What if we told you 82% of financial advisors were not happy with the lead generation performance of their websites?
That was the result when we asked 330 RIAs to respond to a survey about their websites.
Something was seriously wrong when this percentage of RIAs were not getting the results they expected.
Read on to find out what went wrong and how you can avoid making the same mistakes.
Internet Visibility & Traffic
The problem started when financial advisors spent money on a website, but did not spend money on Inbound Marketing.
The role of Inbound Marketing is to produce Internet visibility and website traffic.
Investors have to find financial advisor websites before they can visit the websites.
31.3% of advisors said they committed some effort or money to producing content that would increase their Internet visibility and website traffic.
Unfortunately, they produced the wrong types of content based on titles, keywords, and content. And, a high percentage used repurposed content that had already been seen by Google.
The last nail in this coffin was no one read their content. There is no SEO credit if there is no readership.
Website Conversion Rates
Most of the financial advisor websites that we reviewed were developed to deliver firm information to visitors – a virtual brochure if you will.
They were not developed to convert visitors into qualified prospects.
A properly developed website is part of an Inbound Marketing sales funnel that starts on the Internet and ends on the advisors’ websites where visitors submit their contact information.
It goes without saying, that convincing investors to give-up their anonymity is a difficult task. That is because investors have linked the financial services industry to high pressure sales tactics.
Financial advisor websites have to do everything right to overcome this hurdle. The right first impression. The right content. And, compelling free offers that provide substantial value.
Lack of Transparency
Very few financial advisor websites practiced full transparency.
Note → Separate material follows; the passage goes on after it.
First-principles data

According to DFT (r2SCAN), rhombohedral Ti8Os4Ir8Ge3Si5 [R3m] has a formation energy of -0.8 eV per atom.
At the PBEsol (on a learned potential's structures, which DFT didn't relax again where its forces were small, with any size correction from that potential's own relaxations) level, rhombohedral TiRuO3 [R-3] (ion: O, by: vacancy, directions: 1) (remark: here with no correction for the supercell's size) shows a migration barrier for O by vacancies along the easiest path of 1.37 eV.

A substantial amount of information was being withheld from investors.
This was readily apparent to investors when one RIA disclosed information to website visitors that was being withheld by another financial advisory firm. It was easy to compare information in the public domain.
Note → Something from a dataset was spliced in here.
{"formula": "Sn3Ge3N8", "sg": "R3", "xc": "PET-OMAD-S (machine-learned potential)", "remark": "without LO-TO splitting", "highest zone-center phonon frequency [cm⁻¹]": 789}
Computed values

AlAs₅Ga₂In₂ [I4̄m2, #119], Mg replacing In (MgIn), 1/6 substitution by DFT (LDA) (remark: doubtful: it includes the strain energy of another functional's geometry) -> energy of substitution 0.11 eV
Mg₂Mo₃O₈ [P6₃mc, #186], In replacing Mg (InMg) (6-fold site), 1/4 substitution by DFT-PBEsol (remark: doubtful: a label or description may not fit the structure that was computed) -> energy of substitution 3.01 eV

For example, one financial advisor discloses he is compensated with fees (hourly, fixed, asset-based). Another RIA discloses his preferred method of compensation is fees, but then the advisory firm also disclosed its fee schedule.
At that point, it is pretty obvious that the first financial advisor was withholding its fee schedule.
The more RIAs practice transparency the more obvious it will be when RIAs choose to withhold certain information from investors.
Our survey showed the average time-on-site for visitors to RIA websites was 2 minutes and 36 seconds. That was the amount of time financial advisors had to convince visitors to give-up their anonymity and submit their contact information.
Consequently, the content on advisor websites should be intuitive, easy-to- find, concise, and easy-to-understand.
Unfortunately, most of the websites were loaded with distractions that consumed valuable time and failed to convince visitors to submit their contact information.
Examples of distractions included irrelevant content, calculators, and stock quotes.